> _Task prompt_
According to the passage on kaingin farming, about how long must a plot lie fallow before the cycle starts again if the system is to be sustainable?

For the system to be sustainable (myopically ignoring its impact on global warming and ocean siltation, that is), a plot, after being used for a few years, must be allowed to fallow for about 20 years before beginning the cycle again. In this period, the soil is allowed to rest and regain the nutrients that only time left alone can provide. But when the number of people the land has to support becomes so great that the fallow periods are drastically reduced, productivity declines and the system becomes destructive, eventually working its way into new areas in the forest.
When a farmer begins cutting the fringes of public land in preparation for burning, Meriam explains, no one else but the farmer who torched it gets to plant on it when the rains come. It is a tradition of respect among kaingin farmers that has been observed for as long as anyone can remember.
But if kaingin activity is that plain to see and the culprits so easily identifiable, why isn’t anyone doing anything to apprehend the offenders? To be sure, unauthorized burning of forest and grazing land is illegal under the Revised Forestry Reform Code. Moreover, a 1998 presidential proclamation declared all of El Nido and Taytay, its adjacent municipality, as a Protected Area, putting it under the supervision of the Department of Environment and Natural Resources, with its own Protected Area Superintendent. Whether it is for lack of political will or simple bureaucratic laziness, solutions, for now at least, do not seem to be forthcoming from any government enforcement effort.

> _Collected data_

"Al", "Al", "Al", "Al", "Al", "Al", "N", "N", "N", "N", "N", "N", "N", "Al", "Al", "Al", "Al", "Al", "Al", "Al", "Pt", "Pt", "Pt", "Pt", "Pt", "Sn", "Sn", "Sn", "Sn", "Sn", "Sn", "Sn", "Sn", "Pt", "Pt", "Pt", "Pt", "Sn", "Sn", "Sn", "Sn", "Pt", "Pt", "Pt", "Pt"], "cartesian_positions_angstrom": [[-4.036, 1.482, -15.307], [-0.224, 0.166, -15.077], [-3.483, -2.56, -14.975], [-6.914, -0.957, -15.023], [-3.119, 3.54, -13.822], [-0.173, 0.077, -12.448], [-4.377, -2.639, -12.434], [-6.26, -0.2, -12.468], [-3.341, -0.153, -12.388], [-5.225, 2.791, -12.36], [-1.06, 2.614, -12.346], [-2.744, 5.657, -12.309], [-4.693, 2.692, -10.259], [-3.131, -0.0, -10.22], [-1.53, 2.682, -10.227], [-0.017, 0.001, -10.182], [-4.653, -2.69, -10.185], [-6.208, -0.002, -10.205], [-3.074, 5.392, -10.205], [-3.117, 1.802, -9.699], [-4.661, 4.499, -9.686], [-4.684, -0.909, -9.659], [-6.244, 1.773, -9.658], [-6.182, -3.605, -9.638], [-1.556, -0.869, -9.636], [-1.52, 4.48, -9.648], [-3.108, 1.8, -7.783], [-4.648, 4.479, -7.767], [-6.213, 1.791, -7.746], [-4.66, -0.896, -7.742], [-6.21, -3.587, -7.733], [-1.562, -0.895, -7.738], [-1.552, 4.478, -7.746], [-4.659, 2.691, -7.18], [-4.65, -2.691, -7.178], [-3.114, 0.007, -7.175], [-1.554, 2.686, -7.172], [-3.106, 5.377, -7.172], [-6.21, -0.002, -7.168], [-0.0, -0.002, -7.168], [-4.655, -2.691, -5.268], [-6.213, -0.001, -5.263], [-3.107, 0.005, -5.268], [-4.657, 2.689, -5.271], [0.0, -0.002, -5.263], [-1.555, 2.688, -5.266], [-3.106, 5.379, -5.266], [-6.21, -3.587, -4.688], [-1.554, 4.482, -4.685], [-4.658, -0.897, -4.687], [-6.211, 1.792, -4.686], [-1.554, -0.896, -4.687], [-3.107, 1.794, -4.683], [-4.658, 4.482, -4.685], [-6.212, -3.586, -2.781], [-1.553, 4.483, -2.781], [-4.659, -0.897, -2.781], [-6.212, 1.793, -2.781], [-1.553, -0.897, -2.781], [-3.106, 1.793, -2.781], [-4.659, 4.483, -2.781], [-4.659, -2.69, -2.193], [-6.212, 0.0, -2.193], [-3.106, 0.0, -2.193], [-4.659, 2.69, -2.193], [0.0, 0.0, -2.193], [-1.553, 2.69, -2.193], [-3.106, 5.38, -2.193], [-4.659, -2.69, -0.294], [-6.212, 0.0, -0.294], [-3.106, 0.0, -0.294], [-4.659, 2.69, -0.294], [0.0, 0.0, -0.294], [-1.553, 2.69, -0.294], [-3.106, 5.38, -0.294], [-6.212, -3.586, 0.294], [-1.553, 4.483, 0.294], [-4.659, -0.897, 0.294], [-6.212, 1.793, 0.294], [-1.553, -0.897, 0.294], [-3.106, 1.793, 0.294], [-4.659, 4.483, 0.294], [-6.212, -3.586, 2.193], [-1.553, 4.483, 2.193], [-4.659, -0.897, 2.193], [-6.212, 1.793, 2.193], [-1.553, -0.897, 2.193], [-3.106, 1.793, 2.193], [-4.659, 4.483, 2.193], [-4.659, -2.69, 2.781], [-6.212, 0.0, 2.781], [-3.106, 0.0, 2.781], [-4.659, 2.69, 2.781], [0.0, 0.0, 2.781], [-1.553, 2.69, 2.781], [-3.106, 5.38, 2.781], [-4.661, -2.679, 4.685], [-6.22, 0.001, 4.68], [-3.109, 0.003, 4.678], [-4.658, 2.689, 4.686], [-0.011, 0.004, 4.682], [-1.558, 2.7, 4.681], [-3.102, 5.384, 4.676], [-6.22, -3.578, 5.258], [-1.558, 4.49, 5.288], [-4.664, -0.878, 5.273], [-6.222, 1.793, 5.256], [-1.566, -0.899, 5.274], [-3.098, 1.79, 5.272], [-4.653, 4.492, 5.253], [-4.652, 4.498, 7.141], [-6.229, 1.8, 7.147], [-3.089, 1.788, 7.176], [-6.222, -3.573, 7.152], [-1.579, -0.902, 7.176], [-1.564, 4.497, 7.204], [-4.672, -0.859, 7.178], [-4.66, 2.696, 7.683], [-4.658, -2.671, 7.693], [-0.024, 0.006, 7.719], [-1.548, 2.701, 7.786], [-3.123, 5.387, 7.809], [-6.228, 0.027, 7.792], [-3.109, 0.003, 7.808], [-4.657, 2.694, 9.545], [-4.65, -2.654, 9.559], [-0.048, 0.007, 9.597], [-1.525, 2.698, 9.711], [-3.155, 5.378, 9.742], [-6.242, 0.071, 9.722], [-3.117, 0.007, 9.753], [-4.738, 4.435, 10.228], [-3.132, 1.835, 10.251], [-4.704, -0.904, 10.274], [-6.141, -3.585, 10.206], [-6.222, 1.91, 10.215], [-1.569, 4.501, 10.373], [-1.535, -0.884, 10.38], [-3.696, 2.48, 12.544], [-5.24, -1.621, 12.578], [-4.838, -4.473, 12.258], [-1.816, 4.572, 12.835], [-0.994, -0.722, 12.97], [-3.43, 0.045, 13.446], [-1.052, 2.013, 13.215], [-4.395, 5.131, 13.299], [-6.196, 1.088, 13.314], [-0.828, -0.577, 15.864], [-4.734, 0.885, 15.977], [-1.591, 3.507, 15.87], [-3.879, -3.221, 16.004], [-3.861, 3.062, 17.209], [-0.812, 5.713, 17.256], [-3.162, -0.947, 17.225], [-0.04, 1.698, 17.209], [-6.22, 2.643, 18.637], [-3.143, 5.401, 18.639], [-5.501, -1.446, 18.73], [-2.353, 1.26, 18.654], [-3.905, 3.164, 20.016], [-0.783, 5.868, 20.063], [-3.217, -0.955, 20.095], [-0.045, 1.587, 20.139]]}}, {"contact_face": "(0001)", "contact_strains_percent": [6.6, 6.6], "area_angstrom2": 75.2, "formula": "Al81N81Pt20Sn32", "electron_barrier_eV": 2.57, "hole_barrier_eV": 3.04, "interface_energy_J_per_m2": 2.01, "rough_electron_barrier_at_the_opposite_face_eV": 3.32, "k_mesh": [4, 4, 1], "largest_force_eV_per_angstrom": 0.027, "relaxation_settled": true, "thickest_mixed_layer_angstrom": 0.0, "contact_atoms": 52, "contact_atoms_over_3.6_angstrom_from_the_semiconductors": 36, "structure_from_the_learned_potential": {"lattice_angstrom": [[9.318, 0.0, 0.0], [-4.659, 8.069, 0.0], [-3.336, 1.453, 38.92]], "species": ["Sn", "Sn", "Sn", "Sn", "Pt", "Pt", "Pt", "Pt", "Sn", "Sn", "Sn", "Sn", "N", "N", "N", "N", "N", "N", "N", "N", "N", "Al", "Al", "Al", "Al", "Al", "Al", "Al", "Al", "Al", "N", "N", "N", "N", "N", "N", "N", "N", "N", "Al", "Al", "Al", "Al", "Al", "Al", "Al", "Al", "Al", "N", "N", "N", "N", "N", "N", "N", "N", "N", "Al", "Al", "Al", "Al", "Al", "Al", "Al", "Al", "Al", "N", "N", "N", "N", "N", "N", "N", "N", "N", "Al", "Al", "Al", "Al", "Al", "Al", "Al", "Al", "Al", "N", "N", "N", "N", "N", "N", "N", "N", "N", "Al", "Al", "Al", "Al", "Al", "Al", "Al", "Al", "Al", "N", "N", "N", "N", "N", "N", "N", "N", "N", "Al", "Al", "Al", "Al", "Al", "Al", "Al", "Al", "Al", "N", "N", "N", "N", "N", "N", "N", "N", "N", "Al", "Al", "Al", "Al", "Al", "Al", "Al", "Al", "Al", "N", "N", "N", "N", "N", "N", "N", "N", "N", "Al", "Al", "Al", "Al", "Al", "Al", "Al", "Al", "Al", "N", "N", "N", "N", "N", "N", "N", "N", "N", "Al", "Al", "Al", "Al", "Al", "Al", "Al", "Al", "Al", "Pt", "Pt", "Pt", "Pt", "Sn", "Sn", "Sn", "Sn", "Sn", "Sn", "Sn", "Sn", "Pt", "Pt", "Pt", "Pt", "Sn", "Sn", "Sn", "Sn", "Sn", "Sn", "Sn", "Sn", "Pt", "Pt", "Pt", "Pt", "Sn", "Sn", "Sn", "Sn", "Pt", "Pt", "Pt", "Pt", "Sn", "Sn", "Sn", "Sn"], "cartesian_positions_angstrom": [[0.001, 8.011, -13.902], [2.282, 4.061, -13.906], [-2.289, 4.055, -13.894], [4.666, 8.072, -13.939], [4.657, 5.395, -13.241], [7.002, 1.33, -13.245], [2.321, 1.338, -13.263], [-0.002, 5.375, -12.756], [4.659, 2.686, -12.438], [0.005, 2.686, -12.036], [2.329, 6.717, -12.035], [-2.328, 6.724, -12.033], [-0.001, 5.376, -10.359], [4.658, 2.684, -10.312], [-1.447, 2.679, -10.266], [1.446, 2.679, -10.262], [1.611, 7.978, -10.265], [-3.062, 5.472, -10.266], [3.059, 5.471, -10.264], [-1.614, 7.979, -10.264], [9.317, -0.004, -10.027], [4.658, 4.555, -9.792], [6.279, 1.751, -9.792], [3.038, 1.751, -9.791], [-1.541, 4.487, -9.721], [-0.001, 7.155, -9.72], [1.54, 4.487, -9.718], [-0.001, 1.724, -9.483], [-3.163, 7.201, -9.482], [3.161, 7.202, -9.483], [4.659, 4.492, -7.851], [6.222, 1.786, -7.851], [3.096, 1.786, -7.85], [1.551, 4.482, -7.799], [0.0, 7.17, -7.8], [-1.552, 4.482, -7.801], [-0.0, 1.802, -7.636], [-3.097, 7.166, -7.636], [3.096, 7.166, -7.636], [4.659, 2.688, -7.257], [-0.0, 5.378, -7.189], [6.192, 0.009, -7.168], [1.571, 2.7, -7.168], [3.105, 5.356, -7.168], [7.746, 2.7, -7.168], [3.125, 0.009, -7.168], [6.213, 5.356, -7.168], [9.317, -0.001, -7.097], [-0.0, -0.001, -5.222], [-1.568, 2.694, -5.271], [-3.108, 5.363, -5.272], [3.118, 0.008, -5.271], [1.568, 2.694, -5.271], [-0.0, 5.378, -5.286], [6.2, 0.008, -5.271], [4.659, 2.689, -5.328], [3.108, 5.363, -5.272], [3.099, 7.168, -4.683], [6.202, 1.797, -4.683], [4.659, 4.471, -4.682], [-3.1, 7.168, -4.683], [-0.0, 1.8, -4.683], [-1.553, 4.482, -4.677], [-0.0, 7.172, -4.678], [3.115, 1.797, -4.682], [1.552, 4.482, -4.678], [3.106, 7.173, -2.781], [6.212, 1.793, -2.781], [4.659, 4.483, -2.781], [-3.106, 7.173, -2.781], [0.0, 1.793, -2.781], [-1.553, 4.483, -2.781], [0.0, 7.173, -2.781], [3.106, 1.793, -2.781], [1.553, 4.483, -2.781], [0.0, 0.0, -2.193], [-1.553, 2.69, -2.193], [-3.106, 5.38, -2.193], [3.106, 0.0, -2.193], [1.553, 2.69, -2.193], [0.0, 5.38, -2.193], [6.212, 0.0, -2.193], [4.659, 2.69, -2.193], [3.106, 5.38, -2.193], [0.0, 0.0, -0.294], [-1.553, 2.69, -0.294], [-3.106, 5.38, -0.294], [3.106, 0.0, -0.294], [1.553, 2.69, -0.294], [0.0, 5.38, -0.294], [6.212, 0.0, -0.294], [4.659, 2.69, -0.294], [3.106, 5.38, -0.294], [3.106, 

8.76, 16.3], [0.0, 7.01, 17.14], [1.75, 8.76, 17.14], [1.75, 7.01, 17.98], [1.75, 7.01, 18.94], [0.0, 8.76, 19.42], [0.0, 8.76, 20.38], [0.0, 7.01, 21.23], [1.75, 8.76, 21.23], [1.75, 7.01, 22.07], [1.76, 7.02, 23.03], [6.91, 8.67, 23.51], [6.97, 8.73, 24.46], [7.0, 7.03, 25.4], [1.78, 8.74, 25.17], [1.79, 6.92, 26.21], [1.61, 7.46, 27.02], [3.5, 1.74, 7.17], [3.51, 1.75, 8.13], [3.51, 10.51, 8.97], [5.26, 1.75, 8.97], [5.26, 10.51, 9.81], [5.25, 10.5, 10.77], [3.5, 1.75, 11.25], [3.5, 1.75, 12.21], [3.5, 0.0, 13.05], [5.26, 1.75, 13.05], [5.26, 0.0, 13.89], [5.26, 0.0, 14.86], [3.5, 1.75, 15.33], [3.5, 1.75, 16.3], [3.5, 0.0, 17.14], [5.26, 1.75, 17.14], [5.26, 0.0, 17.98], [5.26, 0.0, 18.94], [3.5, 1.75, 19.42], [3.5, 1.75, 20.38], [3.5, 0.0, 21.23], [5.26, 1.75, 21.23], [5.26, 0.0, 22.07], [5.3, 10.51, 23.03], [3.62, 2.01, 23.36], [3.55, 1.85, 24.31], [3.5, 10.52, 24.91], [5.24, 1.77, 25.2], [5.21, 0.05, 26.17], [4.52, 0.31, 26.82], [3.5, 5.25, 7.17], [3.51, 5.25, 8.13], [3.51, 3.5, 8.97], [5.26, 5.25, 8.97], [5.26, 3.5, 9.81], [5.25, 3.49, 10.77], [3.5, 5.25, 11.25], [3.5, 5.26, 12.21], [3.5, 3.5, 13.05], [5.26, 5.26, 13.05], [5.26, 3.5, 13.89], [5.26, 3.5, 14.86], [3.5, 5.26, 15.33], [3.5, 5.26, 16.3], [3.5, 3.5, 17.14], [5.26, 5.26, 17.14], [5.26, 3.5, 17.98], [5.26, 3.5, 18.94], [3.5, 5.26, 19.42], [3.5, 5.26, 20.38], [3.5, 3.5, 21.23], [5.26, 5.26, 21.23], [5.26, 3.5, 22.07], [5.29, 3.53, 23.03], [3.6, 5.29, 23.56], [3.55, 5.27, 24.52], [3.55, 3.5, 25.33], [5.28, 5.25, 25.38], [5.33, 3.39, 26.19], [5.03, 3.73, 27.06], [3.5, 8.75, 7.17], [3.51, 8.76, 8.13], [3.51, 7.01, 8.97], [5.26, 8.76, 8.97], [5.26, 7.01, 9.81], [5.25, 7.0, 10.77], [3.5, 8.76, 11.25], [3.5, 8.76, 12.21], [3.5, 7.01, 13.05], [5.26, 8.76, 13.05], [5.26, 7.01, 13.89], [5.26, 7.01, 14.86], [3.5, 8.76, 15.33], [3.5, 8.76, 16.3], [3.5, 7.01, 17.14], [5.26, 8.76, 17.14], [5.26, 7.01, 17.98], [5.26, 7.01, 18.94], [3.5, 8.76, 19.42], [3.5, 8.76, 20.38], [3.5, 7.01, 21.23], [5.26, 8.76, 21.23], [5.26, 7.01, 22.07], [5.28, 6.99, 23.03], [3.66, 8.48, 23.45], [3.57, 8.65, 24.39], [3.54, 6.99, 25.41], [5.26, 8.78, 25.33], [5.23, 7.12, 26.28], [5.52, 6.64, 27.1], [6.99, 6.86, 37.79], [5.82, 10.36, 37.51], [4.65, 8.61, 34.74], [1.15, 8.61, 34.9], [0.02, 6.9, 31.86], [5.98, 10.48, 31.45], [4.68, 8.62, 28.58], [1.15, 9.03, 29.23], [2.31, 10.36, 37.79], [1.15, 3.35, 37.51], [6.98, 1.6, 34.74], [3.48, 1.6, 34.9], [2.45, 10.32, 32.04], [0.9, 3.18, 31.34], [6.36, 1.79, 28.36], [2.85, 1.51, 29.15], [4.65, 3.35, 37.79], [3.48, 6.86, 37.51], [2.31, 5.11, 34.74], [5.82, 5.11, 34.9], [4.43, 3.31, 31.88], [3.52, 6.87, 31.46], [1.99, 5.23, 28.46], [5.52, 5.18, 29.36]], "largest_force_eV_per_A": 0.053}, "notes_on_the_results": {"warnings": ["The slab of LiOH carries a field, by which its levels are put 0.14 eV lower at the interface than in its middle. The values are less sure for that.", "In the joined cell, through much of the slab of SrMg, some distances between neighbours have changed by about 0.3 Å beyond any strain, so it may no longer have the structure that is named."]}, "run_times": ["structure search with the learned potential PET-MAD and D3 (204 atoms): 695 s on 16 vCPUs (AMD EPYC).", "r²SCAN+rVV10 potentials and edges of a bulk crystal in our DFT code (6 atoms): 3 s on 16 vCPUs (AMD EPYC).", "HSE06 band edges of a bulk crystal in our DFT code (6 atoms): 5 s on 16 vCPUs (AMD EPYC).", "r²SCAN+rVV10 relaxation of a slab in our DFT code (204 atoms): 1,185 s on 16 vCPUs (Intel Xeon).", "r²SCAN+rVV10 single point of a slab in our DFT code, 2 runs (180 to 204 atoms): 143 to 629 s each on 16 vCPUs (Intel Xeon).", "r²SCAN+rVV10 relaxation of a slab in our DFT code (180 atoms): 102 s on 16 vCPUs (Intel Xeon).", "r²SCAN+rVV10 relaxation of a slab in our DFT code (24 atoms): 73 s on 16 vCPUs (Intel Xeon).", "r²SCAN+rVV10 single point of a slab in our DFT code (24 atoms): 88 s on 16 vCPUs (Intel Xeon)."]}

> _Solution below_
About 20 years.